A family’s values and culture tend to drive their decision-making and create a legacy of failure or success. When Kelce's kids hear about the challenges their grandmother and father overcame when others didn't believe in them, they will learn: "I come from the kind of family that doesn't give up. I can find people who will support me during tough times. Let people doubt me. They have no idea how high I can fly."
Foster the five capitals
While financial capital allows wealthy families to enjoy high-quality health care, achieve Ivy League educations and fulfill philanthropic missions, it's only one of the five types of capital that help families flourish across multiple generations, according to renowned family adviser James "Jay" E. Hughes. Human, spiritual, intellectual and social capital are also crucial.
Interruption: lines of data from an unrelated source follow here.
Relaxed structures: amorphous Ca0.5Ta0.5O1.5N0.17 on 4H-SiC

The learned potential PET-MAD made the insulator by melting and quenching. DFT then relaxed each cell, the stacks only partly.

A periodic stack with two interfaces, and hydrogen caps where the channel is cut (C120Ca18H24N8O63Si120Ta18), relaxed in r2SCAN:
371
Lattice="9.2284 5.328 0 -9.2284 5.328 0 0 0 46.7222" pbc="T T T"
Si -1.514 2.642 0.05
Si -4.595 2.659 0.013
Si 1.549 7.973 0.016
Si 3.07 5.31 0.068
Si 6.155 5.314 0.06
C -3.078 7.08 0.541
C 0 1.75 0.617
C -4.598 4.435 0.577
C -1.502 4.424 0.607
C 1.563 4.398 0.642
C 4.617 4.436 0.631
C -6.149 7.083 0.613
C 0.009 7.088 0.585
C 3.09 7.103 0.636
C 6.158 7.099 0.637
C -1.537 9.743 0.646
C 1.543 9.763 0.565
Si -3.077 1.777 2.527
Si 0.003 1.772 2.508
Si -7.69 4.442 2.491
Si -4.61 4.443 2.491
Si -1.531 4.439 2.502
Si 1.543 4.426 2.511
Si 4.612 4.434 2.518
Si -6.152 7.1 2.488
Si -3.078 7.096 2.474
Si -0.001 7.102 2.494
Si 3.08 7.106 2.528
Si -1.536 9.759 2.521
C -1.538 0.888 3.142
C 1.538 0.888 3.142
C -6.152 3.552 3.142
C -3.076 3.552 3.142
C 0 3.552 3.142
C 3.076 3.552 3.142
C 6.152 3.552 3.142
C -4.614 6.216 3.142
C -1.538 6.216 3.142
C 1.538 6.216 3.142
C 4.614 6.216 3.142
C 0 8.88 3.142
Si -1.538 0.888 5.036
Si 1.538 0.888 5.036
Si -6.152 3.552 5.036
Si -3.076 3.552 5.036
Si 0 3.552 5.036
Si 3.076 3.552 5.036
Si 6.152 3.552 5.036
Si -4.614 6.216 5.036
Si -1.538 6.216 5.036
Si 1.538 6.216 5.036
Si 4.614 6.216 5.036
Si 0 8.88 5.036
C -3.076 1.776 5.666
C 0 1.776 5.666
C 3.076 1.776 5.666
C -7.69 4.44 5.666
C -4.614 4.44 5.666
C -1.538 4.44 5.666
C 1.538 4.44 5.666
C 4.614 4.44 5.666
C 7.69 4.44 5.666
C -3.076 7.104 5.666
C 0 7.104 5.666
C 3.076 7.104 5.666
Si -3.076 1.776 7.554
Si 0 1.776 7.554
Si 3.076 1.776 7.554
Si -7.69 4.44 7.554
Si -4.614 4.44 7.554
Si -1.538 4.44 7.554
Si 1.538 4.44 7.554
Si 4.614 4.44 7.554
Si 7.69 4.44 7.554
Si -3.076 7.104 7.554
Si 0 7.104 7.554
Si 3.076 7.104 7.554
C 0 0 8.178
C -4.614 2.664 8.178
C -1.538 2.664 8.178
C 1.538 2.664 8.178
C 4.614 2.664 8.178
C -6.152 5.328 8.178
C -3.076 5.328 8.178
C 0 5.328 8.178
C 3.076 5.328 8.178
C 6.152 5.328 8.178
C -1.538 7.992 8.178
C 1.538 7.992 8.178
Si 0 0 10.071
Si -4.614 2.664 10.071
Si -1.538 2.664 10.071
Si 1.538 2.664 10.071
Si 4.614 2.664 10.071
Si -6.152 5.328 10.071
Si -3.076 5.328 10.071
Si 0 5.328 10.071
Si 3.076 5.328 10.071
Si 6.152 5.328 10.071
Si -1.538 7.992 10.071
Si 1.538 7.992 10.071
C -3.076 1.776 10.702
C 0 1.776 10.702
C 3.076 1.776 10.702
C -7.69 4.44 10.702
C -4.614 4.44 10.702
C -1.538 4.44 10.702
C 1.538 4.44 10.702
C 4.614 4.44 10.702
C 7.69 4.44 10.702
C -3.076 7.104 10.702
C 0 7.104 10.702
C 3.076 7.104 10.702
H -3.076 1.776 11.772
H 0 1.776 11.772
H 3.076 1.776 11.772
H -7.69 4.44 11.772
H -4.614 4.44 11.772
H -1.538 4.44 11.772
H 1.538 4.44 11.772
H 4.614 4.44 11.772
H 7.69 4.44 11.772
H -3.076 7.104 11.772
H 0 7.104 11.772
H 3.076 7.104 11.772
H -3.076 1.776 15.632
H 0 1.776 15.632
H 3.076 1.776 15.632
H -7.69 4.44 15.632
H -4.614 4.44 15.632
H -1.538 4.44 15.632
H 1.538 4.44 15.632
H 4.614 4.44 15.632
H 7.69 4.44 15.632
H -3.076 7.104 15.632
H 0 7.104 15.632
H 3.076 7.104 15.632
C -3.076 1.776 16.702
C 0 1.776 16.702
C 3.076 1.776 16.702
C -7.69 4.44 16.702
C -4.614 4.44 16.702
C -1.538 4.44 16.702
C 1.538 4.44 16.702
C 4.614 4.44 16.702
C 7.69 4.44 16.702
C -3.076 7.104 16.702
C 0 7.104 16.702
C 3.076 7.104 16.702
Si 0 0 17.333
Si -4.614 2.664 17.333
Si -1.538 2.664 17.333
Si 1.538 2.664 17.333
Si 4.614 2.664 17.333
Si -6.152 5.328 17.333
Si -3.076 5.328 17.333
Si 0 5.328 17.333
Si 3.076 5.328 17.333
Si 6.152 5.328 17.333
Si -1.538 7.992 17.333
Si 1.538 7.992 17.333
C 0 0 19.227
C -4.614 2.664 19.227
C -1.538 2.664 19.227
C 1.538 2.664 19.227
C 4.614 2.664 19.227
C -6.152 5.328 19.227
C -3.076 5.328 19.227
C 0 5.328 19.227
C 3.076 5.328 19.227
C 6.152 5.328 19.227
C -1.538 7.992 19.227
C 1.538 7.992 19.227
Si -3.076 1.776 19.85
Si 0 1.776 19.85
Si 3.076 1.776 19.85
Si -7.69 4.44 19.85
Si -4.614 4.44 19.85
Si -1.538 4.44 19.85
Si 1.538 4.44 19.85
Si 4.614 4.44 19.85
Si 7.69 4.44 19.85
Si -3.076 7.104 19.85
Si 0 7.104 19.85
Si 3.076 7.104 19.85
C -3.076 1.776 21.738
C 0 1.776 21.738
C 3.076 1.776 21.738
C -7.69 4.44 21.738
C -4.614 4.44 21.738
C -1.538 4.44 21.738
C 1.538 4.44 21.738
C 4.614 4.44 21.738
C 7.69 4.44 21.738
C -3.076 7.104 21.738
C 0 7.104 21.738
C 3.076 7.104 21.738
Si -1.538 0.888 22.369
Si 1.538 0.888 22.369
Si -6.152 3.552 22.369
Si -3.076 3.552 22.369
Si 0 3.552 22.369
Si 3.076 3.552 22.369
Si 6.152 3.552 22.369
Si -4.614 6.216 22.369
Si -1.538 6.216 22.369
Si 1.538 6.216 22.369
Si 4.614 6.216 22.369
Si 0 8.88 22.369
C -1.538 0.888 24.262
C 1.538 0.888 24.262
C -6.152 3.552 24.262
C -3.076 3.552 24.262
C 0 3.552 24.262
C 3.076 3.552 24.262
C 6.152 3.552 24.262
C -4.614 6.216 24.262
C -1.538 6.216 24.262
C 1.538 6.216 24.262
C 4.614 6.216 24.262
C 0 8.88 24.262
Si -3.074 1.778 24.873
Si 0.007 1.772 24.887
Si 3.076 1.78 24.92
Si -4.618 4.447 24.868
Si -1.538 4.436 24.862
Si 1.549 4.444 24.92
Si 4.614 4.445 24.919
Si 7.684 4.443 24.921
Si -3.086 7.105 24.916
Si -0.008 7.103 24.882
Si 3.066 7.106 24.885
Si 1.538 9.766 24.918
C -3.08 1.806 26.742
C -1.535 4.431 26.729
C -4.628 4.467 26.732
C 0.013 1.773 26.775
C 3.067 1.794 26.828
C 4.615 4.474 26.821
C -0.043 7.1 26.758
C 3.043 7.136 26.766
C 1.559 4.467 26.862
C 7.667 4.457 26.866
C -3.111 7.104 26.85
C 1.528 9.763 26.854
Si -4.632 2.702 27.296
Si -3.075 5.284 27.345
Si -0.006 0.013 27.433
Si -1.528 2.662 27.352
Si 1.535 2.675 27.449
Si -0.027 5.323 27.367
Si -1.569 7.983 27.44
Si 1.479 7.958 27.421
Si 4.578 2.718 27.512
Si -6.137 5.338 27.464
Si 3.118 5.411 27.487
Si 6.122 5.406 27.467
O -4.638 2.713 28.915
O -3.02 5.04 28.995
O -0.175 5.342 29.014
O 0 0.128 29.131
N -1.371 2.666 29.079
O 1.456 2.651 29.123
O -6.037 5.309 29.083
O 3.286 5.62 29.114
O 6.074 5.642 29.095
O 1.235 7.813 29.063
O -1.543 7.917 29.103
O 4.508 2.795 29.153
Ta -0.003 1.776 30.257
Ca -4.394 6.277 30.27
Ta -0.182 6.888 30.273
Ta -1.992 4.019 30.366
Ta 4.708 6.848 30.399
Ca 2.874 4.006 30.544
Ca 1.877 9.52 30.51
Ca 7.121 4.398 30.631
O -1.747 5.934 31.174
N -3.201 2.881 31.319
O 3.271 7.616 31.335
O 1.576 1.115 31.399
O -0.411 3.396 31.361
O 4.892 5.24 31.443
O -0.098 8.423 31.356
O 1.105 6.027 31.457
O -1.145 0.944 31.586
O -5.008 5.798 32.449
O 3.086 3.125 32.802
Ta 1.636 7.312 32.871
Ta -6.573 6.678 32.96
O 2.075 9.166 33.027
Ta -1.571 2.332 33.147
Ca -4.711 3.584 33.284
Ca -1.846 6.271 33.569
Ca 4.497 4.984 33.667
O -2.274 4.007 33.762
O 2.949 6.599 33.937
O 0.068 2.389 33.956
O 0.156 7.351 34.001
O -3.303 8.435 33.955
N 6.625 6.456 34.258
O -7.002 6.113 34.681
Ca 0.929 9.496 35.022
O -4.874 3.424 35.555
Ta -3.602 8.042 35.718
O -2.893 6.339 35.766
Ca 1.092 2.186 35.937
O -0.411 0.362 36.068
Ta 6.949 5.928 36.101
O 3.862 2.949 36.167
O 4.643 5.897 36.342
O 1.717 7.843 36.522
Ca -2.355 4.37 36.614
O 6.552 4.046 36.72
Ta 3.696 7.498 36.69
O -0.214 5.215 36.908
N -2.378 2.074 37.294
Ta 0.77 6.566 37.697
O 2.408 5.897 38.228
O -4.953 2.862 38.298
Ca 4.042 4.281 38.268
O -0.122 7.481 38.999
Ta -2.91 2.329 39.17
O 2.978 2.532 39.16
N -2.56 4.197 39.433
O -1.629 1.403 40.112
O 5.532 4.617 40.076
O 4.922 7.185 40.498
Ca -5.833 3.507 40.625
Ca -1.654 8.782 40.673
Ta 2.645 1.935 40.882
O -6.911 5.43 41.128
Ta -2.51 4.88 41.22
O -2.025 6.633 41.521
O 1.272 2.834 41.723
Ta 5.328 5.647 41.678
Ca -0.602 1.702 42.089
O 3.981 2.34 42.072
O -4.068 4.471 42.179
O -1.467 3.966 42.492
O -0.485 9.957 42.515
O 6.246 4.168 42.563
O 3.702 5.654 42.634
O 2.626 8.097 42.59
O 6.385 6.913 42.723
Ca -7.663 4.598 43.567
Ca 2.745 3.64 43.717
Ca -0.971 6.196 43.703
Ca -4.546 6.362 43.764
Ta -2.925 3.367 43.974
Ta 7.512 4.393 44.061
Ta 3.182 7.085 44.056
N -2.939 5.028 44.892
N 4.671 7.944 44.911
N -1.536 8.07 44.908
O 1.48 2.537 45.05
O -6.104 5.315 45.003
O -1.663 2.593 45.094
O 4.478 2.766 45.051
O 9.067 5.249 45.054
O 0.21 5.26 45.086
O 6.247 5.328 45.14
O 3.041 5.446 45.128
O 1.723 7.919 45.051
Si 1.54 2.617 46.641
Si -6.137 5.338 46.632
Si 4.582 2.67 46.659
Si -3.031 5.284 46.652
Si 0.069 5.284 46.678
Si 9.207 5.315 46.717
Si -1.537 7.976 46.663

A periodic stack with two interfaces, and hydrogen caps where the channel is cut (C120Ca18H24N8O63Si120Ta18), relaxed in r2SCAN:
371
Lattice="9.2284 5.328 0 -9.2284 5.328 0 0 0 47.7664" pbc="T T T"
Si 3.066 5.273 0.041
Si 1.573 8.035 0.031
Si 1.533 2.651 0.061
Si 4.631 2.682 0.093
Si -6.176 5.369 0.064
C -1.55 4.475 0.533
C -3.083 1.786 0.58
C -0.012 1.755 0.597
C -7.697 4.464 0.65
C -4.628 4.453 0.611
C -3.057 7.119 0.644
C 0.054 7.094 0.608
C 3.091 7.087 0.584
C -1.559 9.736 0.595
C 3.081 1.795 0.666
C 1.53 4.42 0.66
C 4.617 4.448 0.657
Si -3.079 1.778 2.489
Si -0.005 1.768 2.499
Si 3.075 1.778 2.543
Si -7.696 4.446 2.526
Si -4.613 4.438 2.511
Si -1.541 4.449 2.478
Si 1.534 4.438 2.531
Si 4.618 4.442 2.531
Si -3.068 7.107 2.523
Si 0.011 7.101 2.504
Si 3.082 7.099 2.501
Si -1.544 9.76 2.492
C -1.538 0.888 3.142
C 1.538 0.888 3.142
C -6.152 3.552 3.142
C -3.076 3.552 3.142
C 0 3.552 3.142
C 3.076 3.552 3.142
C 6.152 3.552 3.142
C -4.614 6.216 3.142
C -1.538 6.216 3.142
C 1.538 6.216 3.142
C 4.614 6.216 3.142
C 0 8.88 3.142
Si -1.538 0.888 5.036
Si 1.538 0.888 5.036
Si -6.152 3.552 5.036
Si -3.076 3.552 5.036
Si 0 3.552 5.036
Si 3.076 3.552 5.036
Si 6.152 3.552 5.036
Si -4.614 6.216 5.036
Si -1.538 6.216 5.036
Si 1.538 6.216 5.036
Si 4.614 6.216 5.036
Si 0 8.88 5.036
C -3.076 1.776 5.666
C 0 1.776 5.666
C 3.076 1.776 5.666
C -7.69 4.44 5.666
C -4.614 4.44 5.666
C -1.538 4.44 5.666
C 1.538 4.44 5.666
C 4.614 4.44 5.666
C 7.69 4.44 5.666
C -3.076 7.104 5.666
C 0 7.104 5.666
C 3.076 7.104 5.666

Kelce exemplifies all five capitals:
- He contributed to his family’s human capital through meaningful work, a positive sense of identity and the happiness his football career gave him.
- The lessons he’s shared about his career growth and achievements are part of his family’s intellectual capital.
- Through his teammates, coaches and fans, he has generated abundant social capital. His family and community contribute to society through his education-focused nonprofit foundation, (Be)Philly.
- He shows his family’s spiritual capital in his recognition of the challenges he has faced, his gratitude for those who have been part of his journey and his shared intention of pursuing charitable work with his wife, Kylie, who supports the Eagles Autism Foundation.
- His success as a pro athlete created his family’s financial capital.
Start young
The eldest of Kelce’s three children was only 3 years old when he launched his foundation and not yet 5 when he announced his NFL retirement. They will likely never know a life without wealth or a spotlight. Anyone can look up their dad's career earnings in a second. To raise resilient kids who can handle the attention and money, develop their own identities and share his intention for their family's wealth, he has no choice but to start young.
Wealthy families with the luxury of relative anonymity may not see the need to explain their family’s circumstances when their children are so young, but not doing so can be a missed opportunity. Children pick up on things whether we want them to or not, and amidst big personalities and multigenerational wealth, a child can feel like a speck in their family’s ecosystem.
Sharing stories, building a family narrative and fostering the five capitals can help kids find some piece of their family’s history that they can relate to and own — as well as areas that don’t resonate with them — and may allow them to carve out their own identities. It can also prevent them from having false beliefs about who their family is or thinking they can’t do something because of their last name and family history.
The stories Kelce shared in his retirement speech and the accounts he will share with his kids over the years will help them build their family narrative, just as Kelce's parents helped him develop his. A narrative like Kelce's teaches children that success is not a straight shot to the top or something we achieve alone. Instead, success is born of embracing an underdog mentality and building resilience one day at a time.